Cassatt, In the Loge

Dr. Beth Harris and Dr. Steven Zucker provide a description, historical perspective, and analysis of Mary Cassatt’s In the Loge.

Mary Cassatt, In the Loge, 1878, oil on canvas, 81.28 × 66.04 cm (32 × 26 inches), (Museum of Fine Arts, Boston).

At the Opera

In nineteenth century France, the gaze of the observer—whether on Napoleon’s grand new boulevards or in the opera—was very much structured by issues of economic status. Mary Cassatt’s remarkable painting In the Loge (c. 1878–79) clearly shows the complex relationship between the gaze, public spectacle, gender, and class privilege.
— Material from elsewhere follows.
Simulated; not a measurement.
{"formula": "SrMgF4", "space_group": "P2_1", "property": "refractive index and optical absorption", "method": {"name": "r²SCAN by independent particles, moved to HSE06's gap, without excitons, local fields, phonons or spin–orbit coupling", "program": "dft", "known_error": "In our tests on 54 crystals with direct gaps over 1.2 eV, it missed the refractive index measured below the gap by 3% on average, while Abbe numbers were about a quarter too high, and absorption near the edge was often only half the measured."}, "notes": ["The onsets rest on HSE06's gap, which is too narrow in such halides, and leave out excitons, which lower a real edge and so take back part of that error. In our tests on five, that gap lay from 1.5 eV under the measured edge of absorption to 0.3 above it.", "The remaining notes are on the crystal's structure and ground state.", "The gap of a halide in r²SCAN is typically 25 to 35% too narrow, by our tests."], "values": {"refractive_index_at_long_wavelengths": 1.43, "electronic_permittivity": 2.05, "refractive_index_at_589_nm": 1.44, "refractive_index_at_589_nm_by_polarisation": {"perpendicular to the bc plane": 1.43, "along b": 1.44, "along c": 1.44}, "birefringence_at_long_wavelengths": 0.014, "birefringence_at_589_nm": 0.014, "abbe_number": 120, "onset_of_direct_absorption_at_1_per_μm_eV": 9.32, "onset_above_band_gap_eV": 0.23, "onset_of_direct_absorption_at_10_per_μm_eV": 9.99, "direct_absorption_at_589_nm_per_μm": 0, "efficiency_of_an_ideal_solar_cell_0.5_μm_thick_by_direct_absorption_percent": 0.0}, "structure": {"cell": {"a": 7.473, "b": 16.888, "c": 7.801, "beta": 105}, "sites": [["Sr", "2a", 0.1576, 0, 0.1632], ["Sr", "2a", 0.1521, 0.67, 0.6604], ["Sr", "2a", 0.1681, 0.3349, 0.6652], ["Sr", "2a", 0.1821, 0.6799, 0.1679], ["Sr", "2a", 0.2151, 0.0187, 0.683], ["Sr", "2a", 0.2318, 0.3542, 0.1828], ["Mg", "2a", 0.3263, 0.8596, 0.4563], ["Mg", "2a", 0.3262, 0.8571, 0.9559], ["Mg", "2a", 0.3319, 0.1936, 0.9598], ["Mg", "2a", 0.3387, 0.1927, 0.4557], ["Mg", "2a", 0.3383, 0.5245, 0.4621], ["Mg", "2a", 0.3428, 0.5251, 0.9584], ["F", "2a", 0.0892, 0.9198, 0.8712], ["F", "2a", 0.0958, 0.5839, 0.3864], ["F", "2a", 0.0984, 0.9248, 0.4287], ["F", "2a", 0.1006, 0.2591, 0.9276], ["F", "2a", 0.113, 0.2598, 0.3744], ["F", "2a", 0.1118, 0.5888, 0.9134], ["F", "2a", 0.16, 0.7656, 0.4276], ["F", "2a", 0.171, 0.1002, 0.4007], ["F", "2a", 0.172, 0.4334, 0.9029], ["F", "2a", 0.177, 0.0989, 0.9388], ["F", "2a", 0.2124, 0.4256, 0.446], ["F", "2a", 0.2091, 0.756, 0.9098], ["F", "2a", 0.275, 0.1906, 0.6921], ["F", "2a", 0.2763, 0.859, 0.1942], ["F", "2a", 0.3372, 0.5467, 0.7099], ["F", "2a", 0.3495, 0.507, 0.2118], ["F", "2a", 0.3821, 0.8705, 0.7192], ["F", "2a", 0.3841, 0.2072, 0.2193], ["F", "2a", 0.4206, 0.9723, 0.4557], ["F", "2a", 0.4237, 0.9681, 0.0051], ["F", "2a", 0.4312, 0.3054, 0.9497], ["F", "2a", 0.4344, 0.634, 0.4464], ["F", "2a", 0.4515, 0.2982, 0.5249], ["F", "2a", 0.4521, 0.63, 0.0381]], "relaxed_in": "r²SCAN", "starting_structure": "a measured one from the Crystallography Open Database"}, "ground_state": {"method": "r²SCAN", "program": "dft", "energy_above_hull_meV_per_atom": 16, "magnetic_order": "none"}, "notes_on_the_results": {"notes": ["Every transition is moved up by 1.37 eV, which makes the least direct gap 9.09 eV, as in HSE06. That is also its band gap.", "The transition across r²SCAN's least direct gap, at Γ, is weak: its Kane energy 2|p|²/m is 0.79 eV, as a mean over polarisations. That is summed over the 2 transitions within about 0.03 eV of the lowest. The first transition at that point whose mean Kane energy is 1 eV or more lies 0.30 eV higher.", "Some polarisation reaches 1 per μm at 9.13 eV, and at 9.44 eV all of them do, a spread of 0.31 eV. The first polarisation lies perpendicular to the bc plane and the last along b, 90° apart.", "Up to 16 eV, the mean ε₂, smoothed by 0.1 eV, has a peak of 2.6 at 13.5 eV."]}, "run_times": {"this_property": ["HSE06 single point with band energies (72 atoms, 6 k-points, bands at 6 k-points): 95 s on 32 vCPUs (Intel Xeon).", "r²SCAN single point with independent-particle optics, 2 runs (72 atoms, 18 k-points): 84 s (1 k-point for the optics, 227 empty bands) and 65 min (309 empty bands, k·p interpolation between the k-points) on 16 vCPUs.", "Together these used 19 vCPU-hours."]}}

Cassatt was a wealthy American artist who had adopted the style of the Impressionists while living in Paris. Here she depicts a fashionable upper-class woman in a box seat at the Paris opera (as it happens, the sitter is Cassatt’s sister, Lydia). Lydia is shown holding opera glasses up to her eyes; but instead of tilting them down, as she would if she were watching the performance below, her gaze is level. She peers straight across the chamber perhaps at another member of the audience. Look closely and you will notice that, in turn, and in one of the boxes across the room, a gentleman is gazing at her. Lydia is then, in a sense, caught between his gaze and ours even as she spies another.